‘Hellboy’ Is a Gorier Version of Mike Mignola’s Demon Superhero
Michael Amundsen
The present “Hellboy” is the third live-action feature film to star Mike Mignola’s blue collar, heavy drinking demon. In an effort to better reflect its graphic novel roots, it’s more graphic and not as pretty as the Guillermo del Toro-directed predecessors. But for fans of the comic who were a bit disappointed at del Toro’s stylistic cleanup of Mignola’s horror-based original, they will be happy to know this “Hellboy” is more horror than superhero.
Influential comic stylist and writer Mike Mignola first introduced his good old boy/ beast of the Apocalypse in issue #2 of San Diego Comic Con Comics back in 1993. Since then, he has grown to a flagship figure of a wide-ranging series of Dark Horse comic books centered on the B.P.R.D. (the Bureau for Paranormal Research and Defense) and their battle against the malignant supernatural.
The comics and both series of features are populated with gremlins, demons, witches, trolls and ghosts. The first two films, “Hellboy” and “Hellboy II: The Golden Army,” cleaned up the gore and horror of the comics, giving the stories a slicker milieu that had more in common with the Harry Potter movies than with the graphic novels. The work of Mignola (and the artists that followed him) had a feel for rotting corpses, decaying witches that ate children and ancient gods determined to reclaim their fatal dominion over the human race. Del Toro’s vision was more family friendly.
This latest version returns to the decay and the violence. Directed by Neil Marshall, it’s a rougher version lacking the cloying romance of its predecessors. Ron Perlman did an excellent job in the del Toro films but he didn’t go deep. David Harbour is given more to work with. Harbour’s Hellboy is more innocent, sentimental and confused. He has little ambition but to drink with his buddies and make his adoptive father, Professor Broom (Ian McShane), happy. But he is also the son of a Lord of Hell and destined to wipe humankind from off the earth. That makes him the target of everyone, bad and good.
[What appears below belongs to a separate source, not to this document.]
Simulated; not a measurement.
{"formula": "Rb2(OH)Br", "space_group": "P2_1/m", "property": "point defect", "of": {"defect": "Ba on Rb's site", "site": ["Rb", "2e", 0.2175, 0.25, 0.9643]}, "method": {"name": "HSE06 supercell at one k-point, with the atoms held where r²SCAN+rVV10 left them after a search in PBEsol, and corrected for its size", "program": "VASP 6.6.1, with our DFT code for the band gap and the permittivities, and pydefect 0.10.1 for the correction"}, "notes": ["Charges from +1 to −1 were calculated, in a supercell of 50 atoms whose images lie 10.3 Å apart. There, at one mean-value k-point, away from Γ, VASP relaxed eleven defect structures with PBEsol, and then, with r²SCAN+rVV10, the best at each charge that the defect held. A relaxation stops, often at its first step in the second functional, once it is predicted to gain under 4 meV more in the first or 8 meV in the second, and that gain is counted. One that runs out of steps may have up to 50 meV left. The size correction (after Kumagai and Oba) uses a static permittivity of 4.9 to 6.2 by axis. Of two sites it is on the one that is lowest at a charge of +1, by 0.29 eV in PBEsol. Its other charges were started only there, and on another site its levels may differ.", "Only the nearest neighbours are listed, so longer bonds may be left out.", "The remaining notes are on the crystal's structure and ground state.", "The gap in r²SCAN+rVV10 is typically 20 to 30% too narrow, by our tests."], "caution": "Some of these results are doubtful; see the notes after them.", "structure": {"cell": {"a": 6.848, "b": 4.43, "c": 8.845, "beta": 108.38}, "sites": [["Rb", "2e", 0.207, 0.25, 0.3831], ["Rb", "2e", 0.2175, 0.25, 0.9643], ["O", "2e", 0.808, 0.25, 0.8291], ["H", "2e", 0.6595, 0.25, 0.7886], ["Br", "2e", 0.6764, 0.25, 0.3016]], "relaxed_in": "r²SCAN+rVV10", "starting_structure": "a calculated one from the Materials Project"}, "values": {"host_band_gap_eV": 5.05, "stable_charges": [1, 0], "transition_levels": [{"charges": "+1/0", "above_valence_band_eV": 4.87, "below_conduction_band_eV": 0.18, "kind": "shallow donor"}]}, "ground_state": {"method": "r²SCAN+rVV10", "program": "our DFT code", "energy_above_hull_meV_per_atom": 9, "magnetic_order": "none"}, "notes_on_the_results": {"notes": ["VASP then ran HSE06 on two of the defect's structures and on the perfect cell, with the atoms held. Those are the states that were stable in r²SCAN or might become so, and the hybrid hasn't tested any other charge. The valence-band top is the perfect cell's highest level, moved by r²SCAN's step from its k-point to the true top, and the gap of 5.0 eV is HSE06's by our DFT code.", "As the Fermi level rises through the gap, the defect's charge goes from +1 to 0. (+1/0) is shallow: no deeper state of its electron was found, and a hydrogen-like model with a calculated band mass of 0.4 free-electron masses binds it by roughly 0.18 eV. No negative state was found to be stable in the gap.", "Counting from the valence-band top, the study from r²SCAN+rVV10's energies, in the same gap, has (+1/0) shallow, about 0.18 eV from the conduction-band bottom by a hydrogen-like model.", "At a charge of +1, it has 3 O at 2.50 to 2.63 Å, 2 H at 2.94 Å and 3 Br at 3.37 to 3.44 Å, where Rb had 3 O at 2.68 to 2.91 Å, 2 H at 3.04 Å and 3 Br at 3.47 to 3.59 Å.", "In HSE06 some of the charge is in a band at a charge of 0, so that state is left out.", "At a charge of −1 the extra electrons spread widely from each of the search's usual starting structures that settled in PBEsol, whose conduction band lies too low. So four distorted starting structures were relaxed again at a k-point where that band lies 0.79 eV higher. None gave a settled structure with those electrons localised in the gap. A DX centre isn't ruled out.", "These further numbers aren't settled. A state at a charge of 0 isn't counted, since some of the charge is in a band. If it is counted, then by HSE06's own states, at +1 and 0, (+1/0) lies 0.09 eV inside the conduction band. The energy of so spread an electron depends on the cell. At its one k-point, the perfect crystal's lowest empty level lies 0.57 eV above the conduction-band bottom, and the electron gains up to 0.10 eV by exchange with itself.", "A shallow level's depth isn't the hybrid's own, since the model takes its mass and permittivity from the study in r²SCAN. HSE06 often makes so wide a gap too narrow, by a few tenths of an eV or, in the widest, by over 2 eV, so levels may lie further from one edge or both than is given, and one just inside the true gap may be missed."], "on_the_method": {"known_error": "Twenty donors' levels were 0.13 eV from measured ones on average, but the eight deeper than 0.1 eV were 0.3 off and the worst 1.2."}}, "run_times": {"this_property": ["Our DFT code, r²SCAN single point, 2 runs (10 atoms): 7 s (36 k-points) and 13 s (144 k-points) on 4 vCPUs (AMD EPYC).", "Our DFT code, r²SCAN single point with band energies (10 atoms, 36 k-points, bands at 96 k-points): 9 s on 16 vCPUs (AMD EPYC).", "Our DFT code, r²SCAN single point with band energies (10 atoms, 36 k-points, bands at 37 k-points): 7 s on 4 vCPUs (AMD EPYC).", "Our DFT code, HSE06 single point with band energies (10 atoms, 30 k-points, bands at 3 k-points): 73 s on 16 vCPUs (Intel Xeon).", "Our DFT code, r²SCAN single point with band energies (10 atoms, 80 k-points, bands at 4 k-points): 9 s on 4 vCPUs (Intel Xeon).", "Our DFT code, r²SCAN DFPT Γ-point phonons, permittivity and Born charges with their ground state (10 atoms, 36 k-points, further k-points of its own for the field's response): 23 s on 16 vCPUs (Intel Xeon).", "pydefect, finite-size charge corrections, 11 runs: 2 to 3 s each on 4 vCPUs (AMD EPYC), summing to 25 s.", "Its runs, timed or not, include those on the perfect crystal, and the semilocal search for the defect's structures."]}}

And that hurts his feelings and leads to serious self-reflection. This Hellboy s more anti-hero than hero.
The villain in this film is Nimue, the Blood Queen (Milla Jovovich). She begins the story with her body parts cut up and dispatched to all corners of England.
Hellboy relies on the assistance of few allies. Primary among them is faithful Alice Monaghan (Sasha Lane), whose life he saved when she was a baby. She demonstrates powerful psychic powers, not the least of which is bringing the souls of the dead back as creepy folds of ectoplasm.
Daniel Dae Kim is a tightly wound warrior that goes by Major Ben Daimio. Prepared to assassinate the hellboy at the right moment, he struggles with demons of his own. Becoming a leopard-like predator in moments of stress is just one of them.
This version appears to have less of a budget and a more baroque reliance on CGI. Newton’s vision is less graceful than del Toro’s, but much more energetic and raw. Even Hellboy’s make-up is jagged with uneven horns and longer scraggly hair.
For fans of the comic, there’s the pleasure of appearances of the Russian witch Baba Yaga (Emma Tate/Troy James) and Lobster Johnson, who is played with pulpy heroics by Thomas Haden Church.
The screenplay by Andrew Cosby tends to be a hodgepodge of various tales from the comics. The weakest element is the Blood Queen story. It’s not a new storyline. As written, she is no competition for any handful of Disney evil queens or sorceresses.
Her pig servant Gruagach (voiced by Stephen Graham) exudes a sad pathos. He suffers from having been robbed of a chance to human normalcy when Hellboy rescued the baby Alice. He longs for that life and revenge against the individual took it away from him.
Humor plays a strong role throughout the film. For a demon from Hell, Hellboy manages to share a twisted joke now and then.
“Hellboy” has two post credit sequences that point to possible sequels, but is there is enough promise in this version of Mignola’s creation to warrant further exploration?
“Hellboy” opens April 11 nationwide.